"prolly because they can’t control what the creator of an entry uses for the URL and they’ve got thousands of people doing so, most probably not aware that this can cause a problem”
They do have pretty exacting standards of what can be used as a subject title, and non-compliant titles are repaired. The URL is determined by the subject title.
The use of parentheses to disambiguate is a matter of policy.
For disambiguating specific topic pages by using an unambiguous article title, several options are available:
1. When there is another term (such as Pocket billiards instead of Pool) or more complete name (such as Delta rocket instead of Delta) that is equally clear and unambiguous, that should be used.
2. A disambiguating word or phrase can be added in parentheses. The word or phrase in parentheses should be:
* the generic class that includes the topic, as in Mercury (element), Seal (mammal); or
* the subject or context to which the topic applies, as in Union (set theory), Inflation (economics).
3. Rarely, an adjective describing the topic can be used, but it is usually better to rephrase such a title to avoid parentheses.
4. With place-names, if the disambiguating term is a higher-level administrative division, it is often separated using a comma instead of parentheses, as in Windsor, Berkshire. See Wikipedia:Naming conventions (settlements).

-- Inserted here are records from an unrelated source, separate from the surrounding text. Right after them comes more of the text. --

YZrNi₂ (space group P2₁/m), He interstitial defect (Heᵢ) by r2SCAN meta-GGA → binding energy of one added He atom -1.87 eV, volume that one added He atom takes up 4.8 Å³, change of the cell's net moment with one He atom added 0.00 μB
YNi₂Si (space group Pnma), He interstitial defect (Heᵢ) by r2SCAN meta-GGA → binding energy of one added He atom -2.08 eV, volume that one added He atom takes up 6.0 Å³, change of the cell's net moment with one He atom added 0.00 μB
ZrTi₂Ge (space group P4/mmm), He interstitial defect (Heᵢ) by r2SCAN meta-GGA → binding energy of one added He atom -2.60 eV, volume that one added He atom takes up 5.1 Å³, change of the cell's net moment with one He atom added 0.39 μB
OsAl3 (space group P63/mmc), interstitial He by DFT (PBE) → binding energy of one added He atom -1.54 eV, volume that one added He atom takes up 3.3 Å³, change of the cell's net moment with one He atom added 0.00 μB
Zr₅Ge₃ (space group P6₃/mcm), He interstitial defect (Heᵢ) by r2SCAN meta-GGA → binding energy of one added He atom -2.02 eV, volume that one added He atom takes up 4.7 Å³, change of the cell's net moment with one He atom added 0.00 μB
MgTi3C2 (space group P63/mmc), interstitial He by r2SCAN meta-GGA → binding energy of one added He atom -2.20 eV, volume that one added He atom takes up 4.5 Å³, change of the cell's net moment with one He atom added 0.00 μB
V₃W₃Si₂ (space group R32), He interstitial defect (Heᵢ) by r2SCAN meta-GGA → binding energy of one added He atom -4.27 eV, volume that one added He atom takes up 5.4 Å³, change of the cell's net moment with one He atom added 0.00 μB
Ti₃Nb₂Ge₃ (space group P2₁/m), He interstitial defect (Heᵢ) by r2SCAN meta-GGA → binding energy of one added He atom -2.18 eV, volume that one added He atom takes up 5.9 Å³, change of the cell's net moment with one He atom added 0.00 μB
La₃Ta₂N₆ (space group I4/mmm), He interstitial defect (Heᵢ) by r2SCAN meta-GGA → binding energy of one added He atom -0.93 eV, volume that one added He atom takes up 3.1 Å³, change of the cell's net moment with one He atom added 0.00 μB
La3W2N6 (space group I4/mmm), interstitial He by r2SCAN meta-GGA → binding energy of one added He atom -1.23 eV, volume that one added He atom takes up 2.8 Å³, change of the cell's net moment with one He atom added 0.00 μB
Al₆C₃N₂ (space group R3̄m), He interstitial defect (Heᵢ) by r2SCAN meta-GGA → binding energy of one added He atom -1.78 eV, volume that one added He atom takes up 3.1 Å³, change of the cell's net moment with one He atom added 0.00 μB
Ti₃GaC₂ MAX phase, He interstitial defect (Heᵢ) by r2SCAN meta-GGA → binding energy of one added He atom -1.89 eV, volume that one added He atom takes up 4.9 Å³, change of the cell's net moment with one He atom added 0.00 μB
Ti₄N₅ (space group C2/m), He interstitial defect (Heᵢ) by DFT (PBE) → binding energy of one added He atom -1.08 eV, volume that one added He atom takes up 2.2 Å³, change of the cell's net moment with one He atom added 0.00 μB
Zr₂CuGe₄ (space group Cmcm), He interstitial defect (Heᵢ) by r2SCAN meta-GGA → binding energy of one added He atom -2.73 eV, volume that one added He atom takes up 7.8 Å³, change of the cell's net moment with one He atom added 0.00 μB
Zr₃Nb₂Al₃ (space group P6₃/mcm), He interstitial defect (Heᵢ) by r2SCAN meta-GGA → binding energy of one added He atom -2.14 eV, volume that one added He atom takes up 8.9 Å³, change of the cell's net moment with one He atom added 0.00 μB
V₇W₃Si₆ (space group P6̄2m), He interstitial defect (Heᵢ) by DFT-LDA → binding energy of one added He atom -1.77 eV, volume that one added He atom takes up 2.6 Å³, change of the cell's net moment with one He atom added 0.00 μB
Nb₅Si₃ (space group I4/mcm), He interstitial defect (Heᵢ) by r2SCAN meta-GGA → binding energy of one added He atom -3.52 eV, volume that one added He atom takes up 4.2 Å³, change of the cell's net moment with one He atom added 0.00 μB
Y₄Ti₃WSi₄ (space group P4̄2m), He interstitial defect (Heᵢ) by r2SCAN meta-GGA → binding energy of one added He atom -1.20 eV, volume that one added He atom takes up 4.2 Å³, change of the cell's net moment with one He atom added -0.12 μB
Nb₄VSi₃ (space group P3̄1m), He interstitial defect (Heᵢ) by r2SCAN meta-GGA → binding energy of one added He atom -2.28 eV, volume that one added He atom takes up 4.3 Å³, change of the cell's net moment with one He atom added 0.00 μB
TiNb₄GaSn₂ (space group I4/mcm), He interstitial defect (Heᵢ) by r2SCAN meta-GGA → binding energy of one added He atom -2.91 eV, volume that one added He atom takes up 5.4 Å³, change of the cell's net moment with one He atom added 0.00 μB
Zr₂AlGe (space group Amm2), He interstitial defect (Heᵢ) by DFT-LDA → binding energy of one added He atom -2.20 eV, volume that one added He atom takes up 3.6 Å³, change of the cell's net moment with one He atom added 0.00 μB
La₃V₂N₆ (space group I4/mmm), He interstitial defect (Heᵢ) by r2SCAN meta-GGA → binding energy of one added He atom -1.19 eV, volume that one added He atom takes up 4.0 Å³, change of the cell's net moment with one He atom added 0.00 μB
Zr₆Nb₂C₇ (space group Fm3̄m), He interstitial defect (Heᵢ) by r2SCAN meta-GGA → binding energy of one added He atom -2.82 eV, volume that one added He atom takes up 3.3 Å³, change of the cell's net moment with one He atom added 0.00 μB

EDIT: FWIW (probably not much), I don’t agree that the solution is leave them out of URLs. The HTML standard for URLs is not new: if someone designs software that fails to recognise and interpret a compliant URL as a compliant URL, then they’ve written faulty software. Square brackets and less than/greater than are commonly used for tags in scripting, presumably because parentheses are such a common part of the language.